> **Excerpted passage**
A while back I started developing a tool to help with my genealogical research. This single tool gradually evolved into a small collection of inter-related tools, each focussing on a specific task. (I firmly believe that smaller, more focussed tools are better than one monolithic, "Swiss-Army Knife" type tool that tries to do everything.) As I have been re-educating myself in the ways of better genealogical practices, I have realised that some of my initial assumptions in the design of these tools was wrong, specifically when it came to sources and proof - I was not properly capturing source citation data, nor was I being particularly diligent when it came to proving my conclusions/assumptions. Now that I have a better understanding of things such as source citations and genealogy standards (especially the Genealogical Proof Standard) I figure I should re-engineer these tools to incorporate my new-found knowledge.

There are many reasons behind my decision to write my own software. I have been unhappy with the state of the software available for the Mac - there are some good packages, but each one has certain issues that bug me. The best that I have tried so far (MacFamilyTree) is reasonably good, but its handling of locations and sources leave a bit to be desired IMHO. Another Mac program has great location management features, but surprisingly its mapping tools are not as advanced as MFT's. If I could cherry-pick pieces from several different programs I might be able to put together a truly awesome program, but there's still a major underlying problem for the way I want to be able to work.

> **What you will do**
According to the excerpted passage on genealogy software, which Mac program does the writer call the best tried so far?

> **Data segment**
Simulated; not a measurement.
{"formula": "SrGaAs", "space_group": "Pnma", "property": "relaxed structure and formation energy", "method": {"name": "r²SCAN+rVV10", "program": "dft", "known_error": "On compounds with a large volume per atom in our tests, it missed measured formation enthalpies by 0.06 eV per atom and volumes by 1.7% on average. Its competing phases and elements may have used any of our builds. Put on one zero, their energies agreed within 0.13 meV per atom in nine of ten, but about one magnetic run in fifty ended in another state."}, "notes": ["A learned potential took the relaxation's first steps, and DFT finished it. No distortion of lower symmetry was looked for, except any that an order of spins or orbitals brings, so the crystal may be unstable against one.", "The hull is built from a list of measured and predicted phases of these elements, in the same method. Most of those were relaxed by a learned potential and then loosely by DFT, which in a few left the potential's cell as it was.", "Our list of phases has no other structure of this formula, so none was compared."], "caution": "Some of these results are doubtful; see the notes after them.", "values": {"formation_energy_eV_per_atom": -0.965, "energy_above_hull_meV_per_atom": 19, "cohesive_energy_eV_per_atom": 3.64, "band_gap_eV": 0.0, "states_at_fermi_level_per_eV_per_atom": 0.05, "unenhanced_sommerfeld_coefficient_mJ_per_K2_per_mol_of_atoms": 0.11, "density_g_per_cm3": 5.02, "volume_Å3_per_atom": 25.61, "magnetic_order": "none", "dimensions_of_bonding": 3, "is_polar": false, "nearest_neighbours_Å": {"Ga–As": 2.55, "Sr–As": 3.06}, "neighbours": {"Sr": "5 As (1 at 3.06, 2 at 3.13 and 2 at 3.18 Å) [distorted SrAs₅ square pyramid]", "Ga": "2 As at 2.55 and 2.65 Å and 2 Ga at 2.64 Å", "As": "2 Ga at 2.55 and 2.65 Å (141° apart) and 5 Sr (1 at 3.06, 2 at 3.13 and 2 at 3.18 Å)"}, "shortest_distances_of_other_pairs_Å": {"Sr–Ga": 3.42}, "lowest_mixture_of_other_formulas": [{"formula": "Sr3GaAs3", "space_group": "Pnma", "share_of_atoms": 0.583, "formation_energy_eV_per_atom": -1.228, "structure_is_from": "the Materials Project"}, {"formula": "SrGa4", "space_group": "I4/mmm", "share_of_atoms": 0.208, "formation_energy_eV_per_atom": -0.492, "structure_is_from": "the Materials Project"}, {"formula": "SrGa2As2", "space_group": "P2/m", "share_of_atoms": 0.208, "formation_energy_eV_per_atom": -0.79, "structure_is_from": "the Materials Project"}], "energy_above_that_mixture_meV_per_atom": 19}, "structure": {"cell": {"a": 7.474, "b": 4.648, "c": 8.845}, "sites": [["Sr", "4c", 0.1279, 0.25, 0.1651], ["Ga", "4c", 0.4917, 0.25, 0.9299], ["As", "4c", 0.1611, 0.25, 0.8203]], "relaxed_in": "r²SCAN+rVV10", "before_relaxation": {"source": "a calculated one from the Alexandria database", "space_group": "Pnma", "cell": {"a": 7.603, "b": 4.695, "c": 9.023}, "sites": [["Sr", "4c", 0.1277, 0.25, 0.1636], ["Ga", "4c", 0.4901, 0.25, 0.9288], ["As", "4c", 0.1612, 0.25, 0.8197]]}}, "notes_on_the_results": {"notes": ["The states at the Fermi level are averaged over about 0.1 eV. Its bands overlap so little that this average may be what gives it most of them, so they and the Sommerfeld coefficient are only rough.", "Through its 5 As, Sr shares edges with 6 Sr, and corners with 8 Sr (Sr–As–Sr 119 to 155°). That count leaves out Ga.", "The formation energy is relative to fcc Sr (ferromagnetic in r²SCAN+rVV10, unlike the real metal; the moments lower that metal by about 8 meV per Sr atom), α-Ga and grey As.", "The relaxed crystal is itself among the listed phases, one from Alexandria.", "No moments survive from a start with parallel spins.", "It has no gap, as the valence and conduction bands overlap, by at least 0.16 eV.", "Its bands, in r²SCAN+rVV10, touch or overlap only slightly, and that functional can close a real gap."]}, "run_times": {"relaxation_and_ground_state": ["The learned potential PET-MAD, first guess at the structure, which DFT may not use (12 atoms): 15 s on 4 vCPUs (AMD EPYC).", "r²SCAN+rVV10 single point, 2 runs (12 atoms): 15 s (108 k-points, light settings) and 20 s (45 k-points, spin-polarised) on 4 vCPUs (AMD EPYC).", "r²SCAN+rVV10 single point, 2 runs (12 atoms): 9 s (108 k-points, spin-polarised, light settings) and 13 s (280 k-points) on 16 vCPUs (AMD EPYC).", "r²SCAN+rVV10 relaxation (12 atoms, 144 k-points, 6 steps): 17 s on 16 vCPUs (AMD EPYC).", "r²SCAN+rVV10 single point with band energies, 4 runs (12 atoms, 144 k-points): from 9 s (bands at 20 k-points) to 31 s (bands at 457 k-points) on 16 vCPUs (AMD EPYC), summing to 71 s.", "Together these used 33 vCPU-minutes."]}}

> **Answer**
MacFamilyTree.